(THE PROBLEM): Give back the data below exactly, with every line kept the same.

(DATA EXTRACT):
----------------

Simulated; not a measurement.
{"formula": "Mn2NiSb6", "space_group": "P-31m", "property": "altermagnetism and spin splitting", "method": {"name": "r²SCAN", "program": "dft", "known_error": "Its classing of a given order agreed with a second analysis for all 137 antiferromagnets in our tests, so it is as sure as the calculated order and structure."}, "notes": ["These values belong to the calculated collinear order, which may well not be the real one, and another order would have others.", "In the calculated order, spins are parallel out to 3.85 Å, and opposed in all of the Mn–Mn pairs at 5.44 Å and in half at 6.67 Å. The real crystal's pattern can be another.", "The values leave out spin–orbit coupling.", "The remaining notes are on the crystal's structure and ground state.", "r²SCAN can give a metal moments that are too large, or that the real one lacks, and can choose the wrong order."], "values": {"is_altermagnet": false, "largest_spin_moment_within_a_sphere_μB": 3.44}, "structure": {"cell": {"a": 6.677, "c": 5.443}, "sites": [["Mn", "2c", "1/3", "2/3", 0], ["Ni", "1b", 0, 0, 0.5], ["Sb", "6k", 0.3516, 0, 0.2911]], "relaxed_in": "r²SCAN", "starting_structure": "a calculated one from the Alexandria database"}, "ground_state": {"method": "r²SCAN", "program": "dft", "energy_above_hull_meV_per_atom": 144, "magnetic_order": "antiferromagnetic"}, "notes_on_the_results": {"notes": ["It isn't an altermagnet, since a translation takes one spin's atoms to the other's, which makes the two spins' bands the same at every k-point. None of the orders that were searched is one."]}}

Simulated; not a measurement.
{"formula": "SrPd2Cu3", "space_group": "P6/mmm", "property": "electric field gradients and quadrupole couplings", "method": {"name": "r²SCAN", "program": "our DFT code", "known_error": "In our tests on 74 crystals, 83 quadrupole couplings of various elements lay typically 10% from the measured ones, and within 25% four times in five, though small ones can be far off."}, "notes": ["The gradients are for atoms at rest. Vzz is the tensor's principal value of largest size. A coupling is the size of eQVzz/h, for the isotope's tabulated quadrupole moment Q (Stone, IAEA, INDC(NDS)-0833, 2021).", "The gradient at Pd is what is left of large parts that cancel. In our repeats of gradients over 0.3 × 10²¹ V/m² that passed our other checks, our DFT code's and VASP's sizes differed by over a quarter at 3 of 36 sites of Pd and 12 of 55 of Pt."], "caution": "Some of these results are doubtful; see the notes after them.", "structure": {"cell": {"a": 5.256, "c": 4.203}, "sites": [["Sr", "1a", 0, 0, 0], ["Pd", "2c", "1/3", "2/3", 0], ["Cu", "3g", 0.5, 0, 0.5]], "relaxed_in": "r²SCAN", "starting_structure": "a calculated one from the Open Quantum Materials Database"}, "values": {"sites": {"Sr": {"Vzz_1e21_V_per_m2": 8.23, "asymmetry": 0.0, "isotope": "87Sr", "quadrupole_coupling_size_MHz": 60.7, "highest_NQR_line_MHz": 10.1}, "Pd": {"Vzz_1e21_V_per_m2": -6.04, "asymmetry": 0.0, "isotope": "105Pd", "quadrupole_coupling_size_MHz": 96.4, "highest_NQR_line_MHz": 28.9}, "Cu": {"Vzz_1e21_V_per_m2": 5.2, "asymmetry": 0.34, "Vzz_axis": "at right angles to c", "isotope": "63Cu", "quadrupole_coupling_size_MHz": 27.6, "highest_NQR_line_MHz": 14.1}}}, "ground_state": {"method": "r²SCAN", "program": "our DFT code", "energy_above_hull_meV_per_atom": 28, "magnetic_order": "none"}, "notes_on_the_results": {"notes": ["By Löwdin's projections, Cu's d orbitals hold 9.77 electrons, and dxy + dx²−y² − (dxz + dyz)/2 − dz² is −0.03, with z along the axis of Vzz. These counts move charge from anions to cations, so they compare only between sites with like neighbours, and to about 0.03 electron. A positive imbalance makes Vzz more positive, but uneven p orbitals, which aren't counted, often outweigh it.", "At Sr and Pd, a coarser mesh of k-points may change the gradient by up to a quarter, or by 0.04 × 10²¹ V/m² where it is small."]}, "run_times": {"this_property": ["Our DFT code, r²SCAN single point with electric field gradients (6 atoms, 5,120 k-points): 12 s on 16 vCPUs (AMD EPYC).", "Our DFT code, r²SCAN single point with electric field gradients (6 atoms, 2,160 k-points): 22 s on 4 vCPUs (AMD EPYC).", "Our DFT code, r²SCAN single point (6 atoms, 1,200 k-points): 18 s on 4 vCPUs (AMD EPYC).", "Together these used 5.9 vCPU-minutes."]}}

----------------

(PROBLEM SOLUTION):
Simulated; not a measurement.
{"formula": "Mn2NiSb6", "space_group": "P-31m", "property": "altermagnetism and spin splitting", "method": {"name": "r²SCAN", "program": "dft", "known_error": "Its classing of a given order agreed with a second analysis for all 137 antiferromagnets in our tests, so it is as sure as the calculated order and structure."}, "notes": ["These values belong to the calculated collinear order, which may well not be the real one, and another order would have others.", "In the calculated order, spins are parallel out to 3.85 Å, and opposed in all of the Mn–Mn pairs at 5.44 Å and in half at 6.67 Å. The real crystal's pattern can be another.", "The values leave out spin–orbit coupling.", "The remaining notes are on the crystal's structure and ground state.", "r²SCAN can give a metal moments that are too large, or that the real one lacks, and can choose the wrong order."], "values": {"is_altermagnet": false, "largest_spin_moment_within_a_sphere_μB": 3.44}, "structure": {"cell": {"a": 6.677, "c": 5.443}, "sites": [["Mn", "2c", "1/3", "2/3", 0], ["Ni", "1b", 0, 0, 0.5], ["Sb", "6k", 0.3516, 0, 0.2911]], "relaxed_in": "r²SCAN", "starting_structure": "a calculated one from the Alexandria database"}, "ground_state": {"method": "r²SCAN", "program": "dft", "energy_above_hull_meV_per_atom": 144, "magnetic_order": "antiferromagnetic"}, "notes_on_the_results": {"notes": ["It isn't an altermagnet, since a translation takes one spin's atoms to the other's, which makes the two spins' bands the same at every k-point. None of the orders that were searched is one."]}}

Simulated; not a measurement.
{"formula": "SrPd2Cu3", "space_group": "P6/mmm", "property": "electric field gradients and quadrupole couplings", "method": {"name": "r²SCAN", "program": "our DFT code", "known_error": "In our tests on 74 crystals, 83 quadrupole couplings of various elements lay typically 10% from the measured ones, and within 25% four times in five, though small ones can be far off."}, "notes": ["The gradients are for atoms at rest. Vzz is the tensor's principal value of largest size. A coupling is the size of eQVzz/h, for the isotope's tabulated quadrupole moment Q (Stone, IAEA, INDC(NDS)-0833, 2021).", "The gradient at Pd is what is left of large parts that cancel. In our repeats of gradients over 0.3 × 10²¹ V/m² that passed our other checks, our DFT code's and VASP's sizes differed by over a quarter at 3 of 36 sites of Pd and 12 of 55 of Pt."], "caution": "Some of these results are doubtful; see the notes after them.", "structure": {"cell": {"a": 5.256, "c": 4.203}, "sites": [["Sr", "1a", 0, 0, 0], ["Pd", "2c", "1/3", "2/3", 0], ["Cu", "3g", 0.5, 0, 0.5]], "relaxed_in": "r²SCAN", "starting_structure": "a calculated one from the Open Quantum Materials Database"}, "values": {"sites": {"Sr": {"Vzz_1e21_V_per_m2": 8.23, "asymmetry": 0.0, "isotope": "87Sr", "quadrupole_coupling_size_MHz": 60.7, "highest_NQR_line_MHz": 10.1}, "Pd": {"Vzz_1e21_V_per_m2": -6.04, "asymmetry": 0.0, "isotope": "105Pd", "quadrupole_coupling_size_MHz": 96.4, "highest_NQR_line_MHz": 28.9}, "Cu": {"Vzz_1e21_V_per_m2": 5.2, "asymmetry": 0.34, "Vzz_axis": "at right angles to c", "isotope": "63Cu", "quadrupole_coupling_size_MHz": 27.6, "highest_NQR_line_MHz": 14.1}}}, "ground_state": {"method": "r²SCAN", "program": "our DFT code", "energy_above_hull_meV_per_atom": 28, "magnetic_order": "none"}, "notes_on_the_results": {"notes": ["By Löwdin's projections, Cu's d orbitals hold 9.77 electrons, and dxy + dx²−y² − (dxz + dyz)/2 − dz² is −0.03, with z along the axis of Vzz. These counts move charge from anions to cations, so they compare only between sites with like neighbours, and to about 0.03 electron. A positive imbalance makes Vzz more positive, but uneven p orbitals, which aren't counted, often outweigh it.", "At Sr and Pd, a coarser mesh of k-points may change the gradient by up to a quarter, or by 0.04 × 10²¹ V/m² where it is small."]}, "run_times": {"this_property": ["Our DFT code, r²SCAN single point with electric field gradients (6 atoms, 5,120 k-points): 12 s on 16 vCPUs (AMD EPYC).", "Our DFT code, r²SCAN single point with electric field gradients (6 atoms, 2,160 k-points): 22 s on 4 vCPUs (AMD EPYC).", "Our DFT code, r²SCAN single point (6 atoms, 1,200 k-points): 18 s on 4 vCPUs (AMD EPYC).", "Together these used 5.9 vCPU-minutes."]}}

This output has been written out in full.